We proceed, in an analogous way, with all possible sequences \((P_1, P_2^\prime , P_3) \in Per(f)\) such that \(beh(P_1 | P_2^\prime ) = beh(P_2^\prime | P_3) = 1.\) Consider, finally, the remaining sources \(P^\prime _1 \in Per(f)\) in the same conditions as \(P_1\) and obtain a continuous \(h_3\) defined on \(G^s(P_3)\) with the equality \(h_3 f = gh_3\) holding on \(S_E(P_3)\) and then, a continuous \(h_3\) defined on \(A(f) \cap W^s(P_3), \ h_3(P_3) = P_3^*,\) with the desired conjugacy property \(h_3 f = gh_3.\)
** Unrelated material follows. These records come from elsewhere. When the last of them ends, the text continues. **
DFT results

tetragonal Bi2GeTe4 (I-4m2) by MACE-MPA-0 (machine-learned potential) => formation enthalpy -0.11 eV per atom; vs expt.: Bi2GeTe4 (R-3m): formation enthalpy = -114 kJ/mol
hexagonal NbNi7 (P-6m2) by mBEEF (remark: doubtful: it includes the strain energy of another functional's geometry) => formation enthalpy -0.06 eV per atom
tetragonal BaCaOSb2Sr2 (I4mm) by HSE06 (remark: doubtful: it includes the strain energy of another functional's geometry) => formation enthalpy -1.69 eV per atom
Zr2BiAs (R-3m) by r2SCAN => formation enthalpy -0.88 eV per atom
monoclinic BiKSTe (Cm) by r2SCAN => formation enthalpy -0.74 eV per atom
orthorhombic Au3Ga (Immm) by PET-OMat-S (machine-learned potential) => formation enthalpy -0.11 eV per atom
tetragonal Co4Ga5Mn (P4/mmm) by optPBE-vdW (remark: doubtful: it includes the strain energy of another functional's geometry) => formation enthalpy -0.19 eV per atom
ScTaO4 (Cmmm) by LDA (remark: doubtful: it includes the strain energy of another functional's geometry) => formation enthalpy -3.54 eV per atom
orthorhombic NiSi2Sr (Cmcm) by RPA@r2SCAN => formation enthalpy -0.46 eV per atom
orthorhombic O3PtSr (Imma) by MACE-MPA-0 (machine-learned potential) => formation enthalpy -1.59 eV per atom
hexagonal Bi2FeNb6 (P-62m) by LDA (remark: doubtful: it includes the strain energy of another functional's geometry) => formation enthalpy 0.08 eV per atom
cubic Ag3Nb (Fm-3m) by RPA@r2SCAN => formation enthalpy 0.35 eV per atom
DFT results

alpha-elemental magnesium ((0001) plane strained biaxially by +2%, remaining dimensions unchanged) was studied in PET-OMAD-S (machine-learned potential) (remark: without LO-TO splitting), where its highest zone-center phonon frequency equals 241 cm⁻¹. In experiments on unstrained Mg (hcp, P63/mmc), the highest zone-centre phonon is 7.23 THz (290 K, Γ3+ mode, from force-constant fit to measured phonon data).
Simulation summary

At the r²SCAN level, Pt₆Ru₃Ti₇N₃ (Pm3̄m, #221) shows a shear modulus of 136 GPa and a Young's modulus of 348 GPa.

compound; space group; functional; formation energy per atom [eV atom⁻¹]
rhombohedral Al₂B₃As₅; R3m, #160; DFT-PBEsol; 0.0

With DFT (LDA), we obtain for Fe substituting for Ni in NiCuAl3 [P3m1] (16.7% Fe) a density of states within about 0.4 eV of the Fermi energy of 0.230 states/eV per atom.

With HISS, we obtain for a neutral vacant Ga site in Fe6Ga2B [P31m, no. 157] (supercell size: 27 atoms) a density of states within about 0.4 eV of the Fermi energy of 0.196 states/eV per atom, a spin polarization near the Fermi level of -34.78 % and a max. atomic spin moment ms of 3.152 μ_B.

With BEEF-vdW, we obtain for the Zr3RhPd2Al3(10-10) surface [P-62m, no. 189] (12.4 Å thick film) a vacuum work function of 3.9 eV.

Calculations on a neutral vacant P site (site 2 of 6) in Ga3Al4P6Sb [R3m, no. 160] (42-site supercell, all Δμ = 0 relative to the elemental phases) with r2SCAN+SOC (remark: doubtful: it includes the strain energy of another functional's geometry) yield a defect formation enthalpy ΔHf of 4.4 eV.

With HSE06+D3(BJ), we obtain for a neutral Se-on-Pt antisite (site 2 of 2) in TiPt4Se10 [P-3m1] (45-atom cell) a density of states within about 0.4 eV of the Fermi energy of 0.124 states/eV per atom.

With DFT-r2SCAN, we obtain for the Cu2GeSe3(100) surface [Cmc2_1, no. 36] (17.5 Å thick film) an electron affinity of 4.4 eV.

Calculations on a sheet of Ga6Se5S with DFT-HSE06 (remark: doubtful) yield an IP of 6.3 eV.

With SCAN+rVV10, we obtain for a neutral Cu interstitial defect in Zn3In2Se6 [P3m1, no. 156] (supercell size: 33 atoms) (remark: doubtful: the moment doesn't fit the electron count, so bands are partly filled on this k-mesh) a net spin magnetic moment per cell of 0.778 μ_B and a max. atomic spin moment ms of 0.044 μ_B.

Calculations on the (100) surface of Pu2Pd2In [P4/mbm] (11.1 Å film) with DFT-HSE06 (remark: not the ground state) yield a computed bandgap energy of 0.0 eV.

With DD-PBE0, we obtain for BaSrNiF6 [P3m1] a max. atomic spin moment ms of 1.818 μ_B.

Calculations on a neutral vacant Ir site (next to 6 La and 3 Sb) in LaIrSb [P31m, no. 157] (supercell size: 27 atoms) with DFT-r2SCAN yield an average nearest-neighbor outward relaxation at the defect site of 0.037 angstrom and a largest host-atom relaxation distance of 0.165 angstrom.

With HSE12s, we obtain for ScAl2B6 [P6/mmm] a density of states within about 0.4 eV of the Fermi energy of 0.137 states/eV per atom.

With r2SCAN+D3(BJ), we obtain for the delafossite ScAgO2(11-20) surface (9.6 Å thick film) a surface energy σ of 1.4 J/m^2.

With DFT-r2SCAN, we obtain for the (100) surface of LaRuCoB2 [I-4m2] (5.6 Å film) a computed bandgap energy of 0.0 eV.

Calculations on the SnGe2(110) surface [Imma, no. 74] (hydrogen-terminated film, 6.0 Å thick) with DFT-HSE06 yield an IP of 5.4 eV.

Calculations on Y2Cu4GaAl3 [C222] with DFT-r2SCAN yield an a-axis lattice constant of 5.793 angstrom, a length of lattice vector b of 5.822 angstrom and a cell length c of 10.09 angstrom.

The last step showed us, clearly, the full induction procedure. Assume we have constructed all maps \(h_k\), satisfying \(h_k(P_k) = P^*_k\) and \(h_k f = gh_k\) on \(A(f) \cap W^s(P_k)\) for all \(P_k \in Per(f)\) such that \(beh(F_i |P_k) \le k-1, \ k \ge 3,\) where the \(F_i\) are all sources of Per(f);  let \(P_{k+1} \in Per(f)\) be such that \(beh (F_i | P_{k+1}) \le k\) for all sources \(F_i \in Per(f).\) Let \((F_1, P_2, \dots , P_k, P_{k+1})\) be a sequence such that \(F_1\) is a source and \(beh(F_1 | P_2) = beh(P_2 | P_3) = \dots = beh(P_k , P_{k+1})=1.\) We start the construction of \(h_{k+1}\) on \(W^u(P_k;f) \cap G^s(P_{k+1}),\) extend locally \(h_{k+1}\) to \(W^u(P_{k-1}) \cap G^s(P_{k+1})\) and by a second induction procedure extend \(h_{k+1}\) to \(W^u(P_{k-2}) \cap G^s(P_{k+1}), \dots , W^u(F_1) \cap G^s(P_{k+1}),\) as we did in the case \(k=2.\) Do the same with all maximal sequences \((F_1, P_2^\prime , P_3^\prime ,\dots , P_{k+1})\) with \(F_1\) and \(P_{k+1}\) fixed and, finally, with the remaining sources \(F_i\) to obtain \(h_{k+1}\) defined on \(G^s(P_{k+1})\) verifying the equality \(h_{k+1}f = g h_{k+1}\) on \(S_E(P_{k+1}).\) By forcing the conjugacy \(h_{k+1} f = g h_{k+1}\) extend \(h_{k+1}\) to \(A(f) \cap W^s(P_{k+1}).\) The induction is complete and we reach the sinks. Since the disjoint union

$$\begin{aligned} \bigcup \limits _{P \in Per(f)} A(f) \cap W^s(P) \end{aligned}$$

is equal to A(f) the map \(H= h_2 \cup h_3 \cup \dots\) is well defined on \(A(f), \ H(P) = P^*,\) and \(Hf(x) = gH(x)\) for all \(x \in A(f).\)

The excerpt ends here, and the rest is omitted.